In addition to the foregoing, we are involved from time to time in various other claims and legal or governmental proceedings incidental to our business. In the opinion of management, the ultimate liability, if any, associated with these matters is not expected to have a material adverse effect on our financial position, results of operations or cash flows.
Severance Tax Refund
During July 2002, we applied for and received from the Railroad Commission of Texas a “high-cost/tight-gas formation” designation for a portion of our South Texas production. For qualifying wells, production is either exempt from tax or taxed at a reduced rate until certain capital costs are recovered. For the three months ended March 31, 2007 and 2006, we recognized as reductions to severance tax expense refunds of prior period severance tax payments of $3.4 million and $1.4 million, respectively. At March 31, 2007 and December 31, 2006, our current receivables include $5.7 million and $2.0 million, respectively, in gross refunds, of which we estimate approximately 70%, or $4.0 million and $1.4 million, respectively, relate to our net revenue interest. Beginning September 1, 2003, all refunds issued by the State of Texas are to be made in the form of a reduction to or credit against our current severance tax liability rather than in the form of a cash reimbursement.
Operating Leases
We have entered into non-cancelable operating lease agreements in the ordinary course of our business activities. These leases include those for our office space at 1100 Louisiana Street in Houston, Texas, and at 700 17th Street in Denver, Colorado, together with various types of office equipment (such as copiers and fax machines). The terms of these agreements have various expiration dates from 2007 through 2010. Future minimum lease payments for the remainder of 2007 and each of the subsequent three years from 2008 through 2010 are $1.4 million, $1.9 million, $1.1 million and less than $0.1 million, respectively.
Letters of Credit
We had $0.3 million in letters of credit outstanding at each of March 31, 2007 and December 31, 2006.
Drilling Contracts
At of March 31, 2007, we had one drilling rig located in East Texas under a long-term contract. Under this contract we are obligated for up to an estimated $5.3 million in fees for the use of the rig until expiration of the contract in February 2008.

**TASK ITEM:** According to the source document, in what month and year does the long-term contract for the drilling rig located in East Texas expire?

**GIVEN DATA:**

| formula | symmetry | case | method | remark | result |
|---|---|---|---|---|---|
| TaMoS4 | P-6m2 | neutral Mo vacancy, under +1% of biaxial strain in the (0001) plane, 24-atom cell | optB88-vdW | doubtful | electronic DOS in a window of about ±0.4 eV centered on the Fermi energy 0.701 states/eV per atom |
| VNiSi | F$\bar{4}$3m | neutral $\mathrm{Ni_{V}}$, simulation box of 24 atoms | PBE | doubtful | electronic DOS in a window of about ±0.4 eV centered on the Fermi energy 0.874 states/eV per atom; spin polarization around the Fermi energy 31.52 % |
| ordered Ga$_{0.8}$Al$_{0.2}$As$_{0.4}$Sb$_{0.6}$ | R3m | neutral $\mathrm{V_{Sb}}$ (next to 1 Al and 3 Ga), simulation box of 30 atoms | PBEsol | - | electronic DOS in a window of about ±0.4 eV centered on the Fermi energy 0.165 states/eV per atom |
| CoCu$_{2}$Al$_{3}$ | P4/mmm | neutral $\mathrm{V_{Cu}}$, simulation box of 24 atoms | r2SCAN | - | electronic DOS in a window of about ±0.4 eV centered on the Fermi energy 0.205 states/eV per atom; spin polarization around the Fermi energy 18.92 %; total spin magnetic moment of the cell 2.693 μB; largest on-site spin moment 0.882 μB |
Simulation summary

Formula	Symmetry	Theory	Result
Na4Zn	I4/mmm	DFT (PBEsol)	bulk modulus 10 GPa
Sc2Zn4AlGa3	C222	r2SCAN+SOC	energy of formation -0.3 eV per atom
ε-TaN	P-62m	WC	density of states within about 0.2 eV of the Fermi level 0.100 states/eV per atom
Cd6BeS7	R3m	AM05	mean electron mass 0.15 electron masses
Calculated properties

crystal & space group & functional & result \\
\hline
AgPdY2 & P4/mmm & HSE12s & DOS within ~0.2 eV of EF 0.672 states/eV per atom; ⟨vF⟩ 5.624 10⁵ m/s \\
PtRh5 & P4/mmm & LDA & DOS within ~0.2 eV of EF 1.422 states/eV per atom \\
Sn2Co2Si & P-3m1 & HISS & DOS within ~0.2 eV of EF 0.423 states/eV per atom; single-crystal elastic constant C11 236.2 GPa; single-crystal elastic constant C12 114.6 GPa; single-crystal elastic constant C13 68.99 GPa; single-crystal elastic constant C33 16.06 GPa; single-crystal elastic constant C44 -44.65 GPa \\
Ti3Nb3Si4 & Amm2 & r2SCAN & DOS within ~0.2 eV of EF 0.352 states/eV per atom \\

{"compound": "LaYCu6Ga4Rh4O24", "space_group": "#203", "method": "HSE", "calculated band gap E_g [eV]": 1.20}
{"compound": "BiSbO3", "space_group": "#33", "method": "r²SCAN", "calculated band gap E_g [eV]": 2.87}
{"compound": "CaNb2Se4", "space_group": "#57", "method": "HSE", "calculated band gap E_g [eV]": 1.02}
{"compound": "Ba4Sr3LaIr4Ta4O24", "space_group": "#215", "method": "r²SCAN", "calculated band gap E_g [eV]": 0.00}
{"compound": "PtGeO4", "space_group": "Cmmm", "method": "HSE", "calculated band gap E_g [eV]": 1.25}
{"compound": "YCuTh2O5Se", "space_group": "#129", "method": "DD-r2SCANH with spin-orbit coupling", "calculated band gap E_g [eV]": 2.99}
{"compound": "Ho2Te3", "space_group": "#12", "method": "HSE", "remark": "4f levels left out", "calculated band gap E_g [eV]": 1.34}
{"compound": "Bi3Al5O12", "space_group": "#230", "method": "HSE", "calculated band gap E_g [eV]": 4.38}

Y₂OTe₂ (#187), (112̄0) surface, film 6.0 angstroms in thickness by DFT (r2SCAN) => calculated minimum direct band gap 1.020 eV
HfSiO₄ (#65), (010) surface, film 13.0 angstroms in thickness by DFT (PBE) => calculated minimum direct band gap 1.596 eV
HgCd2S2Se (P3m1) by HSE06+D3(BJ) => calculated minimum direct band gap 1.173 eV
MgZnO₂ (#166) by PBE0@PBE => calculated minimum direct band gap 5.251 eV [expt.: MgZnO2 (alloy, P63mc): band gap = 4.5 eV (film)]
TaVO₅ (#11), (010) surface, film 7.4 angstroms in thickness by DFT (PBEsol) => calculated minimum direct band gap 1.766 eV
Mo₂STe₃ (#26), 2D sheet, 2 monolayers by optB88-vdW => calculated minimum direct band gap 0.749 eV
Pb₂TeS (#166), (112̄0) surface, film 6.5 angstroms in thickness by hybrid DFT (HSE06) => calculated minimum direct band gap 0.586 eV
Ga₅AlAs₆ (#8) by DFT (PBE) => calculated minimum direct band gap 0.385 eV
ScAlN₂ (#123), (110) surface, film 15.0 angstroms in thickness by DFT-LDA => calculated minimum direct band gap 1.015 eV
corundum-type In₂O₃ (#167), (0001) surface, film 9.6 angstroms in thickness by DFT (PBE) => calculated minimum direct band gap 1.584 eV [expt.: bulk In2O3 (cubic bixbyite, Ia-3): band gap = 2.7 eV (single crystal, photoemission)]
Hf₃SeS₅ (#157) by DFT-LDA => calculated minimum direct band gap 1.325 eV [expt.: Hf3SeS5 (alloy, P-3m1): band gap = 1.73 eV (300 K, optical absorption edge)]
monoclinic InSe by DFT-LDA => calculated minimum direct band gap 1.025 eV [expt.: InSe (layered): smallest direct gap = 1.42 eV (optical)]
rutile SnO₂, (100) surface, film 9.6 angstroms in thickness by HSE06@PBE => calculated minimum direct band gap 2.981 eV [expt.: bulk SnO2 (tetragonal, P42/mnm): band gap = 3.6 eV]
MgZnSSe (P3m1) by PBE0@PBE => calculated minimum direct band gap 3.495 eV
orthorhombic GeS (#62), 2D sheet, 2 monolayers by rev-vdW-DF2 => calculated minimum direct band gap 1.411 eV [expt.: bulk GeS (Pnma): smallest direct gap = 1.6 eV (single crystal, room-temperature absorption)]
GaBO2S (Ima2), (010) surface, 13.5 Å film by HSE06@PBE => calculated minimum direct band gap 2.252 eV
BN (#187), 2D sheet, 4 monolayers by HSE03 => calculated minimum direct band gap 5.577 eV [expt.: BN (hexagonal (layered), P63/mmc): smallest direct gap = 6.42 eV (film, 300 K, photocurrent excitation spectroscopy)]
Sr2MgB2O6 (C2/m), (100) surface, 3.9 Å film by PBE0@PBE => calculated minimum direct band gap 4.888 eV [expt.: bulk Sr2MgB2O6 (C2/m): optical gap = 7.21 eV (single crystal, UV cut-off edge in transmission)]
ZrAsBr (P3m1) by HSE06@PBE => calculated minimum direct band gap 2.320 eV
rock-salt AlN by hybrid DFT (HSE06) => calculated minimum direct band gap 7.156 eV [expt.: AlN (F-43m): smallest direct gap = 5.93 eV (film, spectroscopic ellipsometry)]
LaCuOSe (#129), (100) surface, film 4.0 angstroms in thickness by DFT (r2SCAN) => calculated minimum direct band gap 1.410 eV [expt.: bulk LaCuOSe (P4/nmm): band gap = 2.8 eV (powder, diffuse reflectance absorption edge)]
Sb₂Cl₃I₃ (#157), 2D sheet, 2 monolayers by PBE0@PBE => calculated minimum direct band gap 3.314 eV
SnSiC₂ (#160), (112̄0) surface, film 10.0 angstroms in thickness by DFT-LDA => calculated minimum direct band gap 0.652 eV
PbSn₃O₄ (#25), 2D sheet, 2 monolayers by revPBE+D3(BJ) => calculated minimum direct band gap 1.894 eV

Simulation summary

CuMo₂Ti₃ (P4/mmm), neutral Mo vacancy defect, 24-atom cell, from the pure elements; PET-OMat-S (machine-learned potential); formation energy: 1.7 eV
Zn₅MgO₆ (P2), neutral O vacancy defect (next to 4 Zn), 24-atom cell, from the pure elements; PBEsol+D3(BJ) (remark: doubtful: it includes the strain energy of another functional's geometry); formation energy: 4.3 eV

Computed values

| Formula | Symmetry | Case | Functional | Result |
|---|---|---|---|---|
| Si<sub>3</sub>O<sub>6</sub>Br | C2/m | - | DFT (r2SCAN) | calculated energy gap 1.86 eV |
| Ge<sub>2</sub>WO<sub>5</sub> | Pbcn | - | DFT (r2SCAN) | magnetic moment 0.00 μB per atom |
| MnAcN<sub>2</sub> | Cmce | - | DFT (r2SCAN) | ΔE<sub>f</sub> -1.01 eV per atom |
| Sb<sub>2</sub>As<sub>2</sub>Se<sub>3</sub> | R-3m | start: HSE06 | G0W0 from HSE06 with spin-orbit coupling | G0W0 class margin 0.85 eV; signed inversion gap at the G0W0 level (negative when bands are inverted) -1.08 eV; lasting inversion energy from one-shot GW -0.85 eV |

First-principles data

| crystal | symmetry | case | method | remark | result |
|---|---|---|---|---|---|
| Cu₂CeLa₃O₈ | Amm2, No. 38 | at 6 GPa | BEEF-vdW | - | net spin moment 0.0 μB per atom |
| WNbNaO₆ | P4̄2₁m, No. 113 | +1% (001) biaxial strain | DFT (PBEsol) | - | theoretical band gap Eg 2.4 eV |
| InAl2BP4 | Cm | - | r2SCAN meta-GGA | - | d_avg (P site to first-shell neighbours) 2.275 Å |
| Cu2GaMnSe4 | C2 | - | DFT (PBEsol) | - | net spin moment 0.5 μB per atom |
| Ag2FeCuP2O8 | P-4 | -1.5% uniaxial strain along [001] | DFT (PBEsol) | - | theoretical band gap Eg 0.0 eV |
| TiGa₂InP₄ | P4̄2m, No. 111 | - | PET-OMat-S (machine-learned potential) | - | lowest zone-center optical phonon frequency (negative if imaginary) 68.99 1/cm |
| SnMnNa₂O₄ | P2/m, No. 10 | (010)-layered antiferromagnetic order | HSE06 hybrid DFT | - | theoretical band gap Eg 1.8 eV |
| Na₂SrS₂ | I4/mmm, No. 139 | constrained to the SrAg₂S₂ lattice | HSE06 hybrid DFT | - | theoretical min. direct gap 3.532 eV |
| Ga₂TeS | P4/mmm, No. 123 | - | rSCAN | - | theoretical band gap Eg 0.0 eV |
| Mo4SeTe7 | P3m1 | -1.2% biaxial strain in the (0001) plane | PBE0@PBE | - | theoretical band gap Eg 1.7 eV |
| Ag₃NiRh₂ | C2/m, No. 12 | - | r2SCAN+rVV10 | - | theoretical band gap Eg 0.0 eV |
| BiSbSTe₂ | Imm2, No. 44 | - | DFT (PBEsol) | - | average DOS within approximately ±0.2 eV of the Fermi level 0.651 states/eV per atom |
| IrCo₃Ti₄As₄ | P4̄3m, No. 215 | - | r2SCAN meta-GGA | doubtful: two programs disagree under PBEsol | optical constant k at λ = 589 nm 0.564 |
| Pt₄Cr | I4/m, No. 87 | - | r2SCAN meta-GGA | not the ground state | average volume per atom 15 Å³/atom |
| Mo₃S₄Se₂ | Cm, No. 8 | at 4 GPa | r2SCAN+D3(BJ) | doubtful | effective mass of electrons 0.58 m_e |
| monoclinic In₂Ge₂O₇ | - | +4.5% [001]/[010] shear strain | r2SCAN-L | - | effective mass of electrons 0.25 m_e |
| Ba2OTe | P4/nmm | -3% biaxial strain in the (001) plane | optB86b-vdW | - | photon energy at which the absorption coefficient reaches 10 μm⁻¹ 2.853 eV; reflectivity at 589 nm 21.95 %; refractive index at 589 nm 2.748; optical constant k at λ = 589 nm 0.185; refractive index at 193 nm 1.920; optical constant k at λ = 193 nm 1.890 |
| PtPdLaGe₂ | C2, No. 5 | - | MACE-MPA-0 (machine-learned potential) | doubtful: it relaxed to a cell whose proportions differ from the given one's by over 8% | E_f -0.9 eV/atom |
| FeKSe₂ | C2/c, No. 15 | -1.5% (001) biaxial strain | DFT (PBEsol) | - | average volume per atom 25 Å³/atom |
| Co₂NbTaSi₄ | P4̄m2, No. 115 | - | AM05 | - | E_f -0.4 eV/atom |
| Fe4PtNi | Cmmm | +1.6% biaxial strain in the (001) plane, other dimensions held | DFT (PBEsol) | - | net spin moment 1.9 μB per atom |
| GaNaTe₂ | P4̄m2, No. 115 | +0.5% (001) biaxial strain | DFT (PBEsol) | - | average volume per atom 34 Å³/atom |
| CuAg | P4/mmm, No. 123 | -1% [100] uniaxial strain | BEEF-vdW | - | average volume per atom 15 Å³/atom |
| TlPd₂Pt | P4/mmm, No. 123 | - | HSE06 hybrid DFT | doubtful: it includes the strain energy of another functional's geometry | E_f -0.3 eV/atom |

**REPLY TO THE TASK:** February 2008